Is the worst over for Indian markets? Or is the recovery a temporary relief? Corporate earnings, valuations and steep volatility in currencies are not comforting
According to Morgan Stanley, benchmark index Sensex may reach 82,000 by the year-end, downgrading from its earlier target of 93,000.
Image: Reuters/Francis Mascarenhas/File Photo
Even with battered sentiment and anxiety around uncertain rising tariffs, Indian stock markets have staged a comeback in just few weeks. However, the real concern is if such a recovery is resilient, or the rally is built on wafer-thin expectations of global economic environment getting back to its feet.
Analysts believe it is the latter. Factors such as significant disruption of global economies due to a potential trade war, slowdown in domestic capex, weak corporate earnings, valuation metrics of stocks, steep volatility in currencies and sluggish consumer demand may have a negative influence on stock markets recovery in India. Besides, foreign institutional investors have been wary of parking funds into domestic shores as they see Indian stocks as riskier asset as of now.
According to Morgan Stanley, benchmark index Sensex may reach 82,000 by the year-end, downgrading from its earlier target of 93,000.

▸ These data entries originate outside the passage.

Mo(C$_6$H$_6$)$_2$ adsorbed on the clean α-MoO$_3$(010) surface & - & undissociated, 0.77 molecules/nm² & RPBE-D3//r²SCAN+rVV10 & not checked against measurements; its spin isn't that in which it was relaxed; the gap nearly closes, so it's sensitive to the cell and method; at best metastable, as a reacted form is lower in r2SCAN+rVV10 & adsorption energy (negative if bound) -1.92 eV \\
gas-phase dissociative electron attachment e⁻ + IrCp(CO)(CNMe) → IrCp(CNMe)⁻ + CO & - & CNMe: methyl isocyanide & B2GP-PLYP-D3(BJ)//ωB97X-D3(BJ) & not checked against measurements & thermochemical threshold at 0 K 1.70 eV \\
transition state in the aqueous cleavage of the As-O bond of As(OH)2-OAs(OH)2 (a cluster model of the native oxide of a III-V compound of As) by H3PO4 & - & 3 further explicit waters, etchant at 1 mol/L, direct path with no adduct; at this point: As-O forms and As-O breaks & B3LYP-D4/C-PCM & - & As(central)–O(leaving) bond length 2.129 Å; absolute value of the imaginary frequency 53 1/cm; interatomic distance r(As-O) for the developing bond 2.318 Å; angle between the incoming and leaving groups at the reaction center 173 ° \\
an isolated pair of neutral S and Kr atoms & - & lowest electronic state found, relative to the separate atoms & scalar-relativistic ωB97M-V & not checked against measurements & interatomic potential at 1.1 Å 77.95 eV; interatomic potential at 1.2 Å 51.06 eV; interatomic potential at 1.3 Å 33.16 eV; interatomic potential at 1.4 Å 21.40 eV; interatomic potential at 1.5 Å 13.75 eV; interatomic potential at 1.6 Å 8.804 eV \\
SiO2 on diamond(111) & - & C atom (bonded to 4 C at 1.54 to 1.55 Å; 1.2 Å into the diamond from the interface) in a stack & PBEsol ΔSCF on HSE06 geometries & atoms' shifts narrowly missed their lab check; one small model of the interface & core-level C 1s binding-energy shift (relative to the mean line inside the diamond) -0.21 eV; initial-state part of the C 1s shift (relative to the mean line inside the diamond) -0.30 eV; final-state (screening) part of the C 1s shift (relative to the mean line inside the diamond) 0.09 eV \\
bare Si0.5Ge0.5(100), with buckled dimers (p(2×2)) versus amorphous SiO2 with 4.1 OH per nm² & - & initial uptake of PCl3 with no inhibitor, precursor at 10 Pa & transition-state theory on optB88-vdW//r²SCAN+rVV10 (no better than guessing on published processes) & r2SCAN+rVV10 missed its lab check on sticking probabilities; first steps on ideal surfaces, not a film's selectivity; one patch of a glass that a learned potential made; the slab has a lower form; this approach missed its lab check on selectivity; uptake on bare SiGe may be too high & log10 of the uptake rate on bare SiGe over that on SiO2 (400 °C) 8.8; log10 of the uptake rate on bare SiGe over that on SiO2 (500 °C) 7.9 \\
gaseous Zr2(NMe2)8 in the saturated vapor over solid Zr2(NMe2)8 & - & C2/c molecular solid, 2 f.u. in each primitive cell, hypothetical packing borrowed from the analogous hafnium compound & rev-vdW-DF2 & this method missed its lab check on differences between like compounds; melting and decomposition are ignored; this method overstates metal-organics' vapor pressures, on average over tenfold; a very soft mode may overstate the entropy and pressure; this functional's sublimation energies depend on the pseudopotentials & amount fraction at the temperature at which the equilibrium vapour pressure is 1 Torr 1.5e-10 \\
amorphous In-Zn oxide (In:Zn = 2:1) & - & Zn atom (with a share of the trapped electrons; neighbours O at 1.90, 1.94 and 2.19 Å; nearest metal In at 2.72 Å; 1.76 Å from the defect) at an O vacancy holding one H (charge -1; as H on metal; the missing O was bonded to 3 In and 1 Zn; nearest metals Zn at 1.8 Å, In at 1.8 Å, In at 2.2 Å, Zn at 2.9 Å and In at 3.2 Å) & LAK ΔSCF on r²SCAN geometries & not checked against measurements; a learned potential made the glass; it may ionize in a larger cell; metals trap two of the electrons, and in HSE06 such forms are almost never as stable as charge +1; without the cell's charged background, about 0.2 eV higher per unit of positive charge & Zn 2p core-level shift (CLS) from the mean Zn binding energy in the pristine film -0.07 eV \\
splitting of the Si–Si bond of the SiGe model cluster SiH$_2$(OH)-Si(SiH$_3$)$_2$GeH$_3$ in water with HF$_2$⁻ as the etching species & - & plus 3 explicit H2O, etchant conc. 1 M, proceeding associatively & r²SCAN-D4/SMD//B3LYP-D4 & this method missed its lab check & G$_{rel}$ of the 4th TS (H transfer, 25 °C, zero at separated reactants) 20.7 kJ/mol; Gibbs free energy of the product complex relative to the separated reactants at 25 °C -80.8 kJ/mol \\
amorphous In-Ga-Zn oxide (In:Ga:Zn = 2:2:1) & - & O atom (bonded to 3 In; 2.36 Å from the defect) at interstitial H (charge -1; as a hydroxyl; nearest metals In at 2.6 Å, In at 2.6 Å, In at 2.8 Å, Zn at 3.1 Å and In at 3.2 Å) & DFT-r2SCAN & not checked against measurements; a learned potential made the glass; metals trap two of the electrons, and in HSE06 such forms are almost never as stable as charge +1; includes a lasting rearrangement of the glass; without the cell's charged background, about 0.2 eV higher per unit of positive charge; with the core hole its sign may differ & initial-state O 1s binding energy relative to the average for oxygen in the defect-free film -0.60 eV; O 1s binding energy shift in the initial-state approximation, relative to the same atom without the defect -0.37 eV \\
gas-phase electron-impact dissociative ionization e + Re(O)H → ReO⁺ + H + 2e & - & - & B2GP-PLYP-D3(BJ)//ωB97X-D3(BJ) & not checked against measurements; a ground state's spin is unsure & thermochemical threshold at 0 K 12.02 eV \\
pair of neutral Na and Zn atoms in vacuum & - & lowest-energy state found, with respect to the isolated atoms & scalar-relativistic LDA & not checked against measurements & interatomic potential at 0.15 Å 11027.7 eV; interatomic potential at 0.2 Å 6313.3 eV; interatomic potential at 0.25 Å 4031.3 eV; interatomic potential at 0.3 Å 2647.7 eV; interatomic potential at 0.35 Å 1783.0 eV; interatomic potential at 0.4 Å 1240.2 eV \\
HCOOH* decomposition to CHOH* + O* over Ru(0001) in the presence of coadsorbed ethylcyclopentadienyl (EtCp) at 1.9 nm⁻² & - & slab cell with a surface area of 1.59 nm² & rev-vdW-DF2 & not checked against measurements; an adsorbed state may be short-lived & reaction energy for separately adsorbed reactants and products -0.50 eV \\
gas-phase reaction of PtCl2(CO) with N2H4 giving the oxidative-addition product Pt(NH2)2Cl2(CO) & - & - & ωB97M-V//ωB97X-D3(BJ) & spin-contaminated & Eckart tunneling correction factor for the highest transition state at 100 °C 1.2; Eckart tunneling correction factor for the highest transition state at 200 °C 1.1; Eckart tunneling correction factor for the highest transition state at 300 °C 1.1; Eckart tunneling correction factor for the highest transition state at 400 °C 1 \\
aqueous cleavage of the Si-Cl bond of Si(OSiH3)2(OH)-Cl (a cluster model of SiO2 with leftover Cl) by acid hydrolysis with H3O⁺ & - & plus 3 explicit H2O, etchant conc. 1 M, proceeding associatively & r²SCAN-D4/SMD//B3LYP-D4 & this method missed its lab check; probably too high, as the hydronium must stay beside the bond & G$_{rel}$ of the reactant complex (RC) at 25 °C, with the infinitely separated reactants set to zero 32.0 kJ/mol; G$_{rel}$ of the 1st TS (forming Si–O bond, 25 °C, zero at separated reactants) 65.8 kJ/mol; relative Gibbs energy of the intermediate adduct (25 °C, separated reactants taken as zero) 56.9 kJ/mol; Gibbs free energy ΔG at 25 °C of the second transition state, in which the Si–Cl bond breaks and H is transferred, referenced to infinitely separated reactants 64.5 kJ/mol; Gibbs free energy of the product complex relative to the separated reactants at 25 °C 22.2 kJ/mol \\
non-crystalline InGaZnO$_4$ & - & reaction In-O + H2O → In-OH + H-O of one molecule with one In-O bond, at one 2.13 Å bond picked for a low transition state, with the attacked In bonded to 5 O, and the leaving O to 1 Ga and 2 In at angles of 94° and 120° to the bond, at the transition state & r²SCAN+rVV10 & a learned potential made the glass; the attacked bond doesn't fully break & imaginary-mode wavenumber with the rest of the host held rigid 345 1/cm; distance of the departing oxygen atom from the attacked indium atom 2.40 Å; distance of the molecule's oxygen atom from the attacked indium atom 2.22 Å; distance between the attacking molecule's oxygen and the transferring hydrogen 1.26 Å; O···H distance (leaving atom to transferred atom) 1.13 Å \\
bare monoclinic HfO2(001) & - & etch step NF3(g) → F (on 2 Hf) + NF2 (on 1 Hf) (NF3 breaking its N-F bond), 1.06 nm² cell & rev-vdW-DF2//r²SCAN+rVV10 & not checked against measurements; its electronic state is in doubt; the surface is metastable, as it has a lower form & transition-state energy relative to the final state, E$_{TS}$ − E$_{FS}$ 0.49 eV \\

“This level assumes continuation in India's gains in macro stability via fiscal consolidation, increased private investment, and a positive gap between real growth and real rates. Robust domestic growth, slow growth in the US but no recession, and benign oil prices are also part of our assumptions. In our base case, we also assume that the bulk of the tariff news is out,” says Ridham Desai, MD and chief equity strategist India, Morgan Stanley.
Morgan Stanley has also slashed corporate earnings estimates about 13 percent by FY26 driven by the global situation.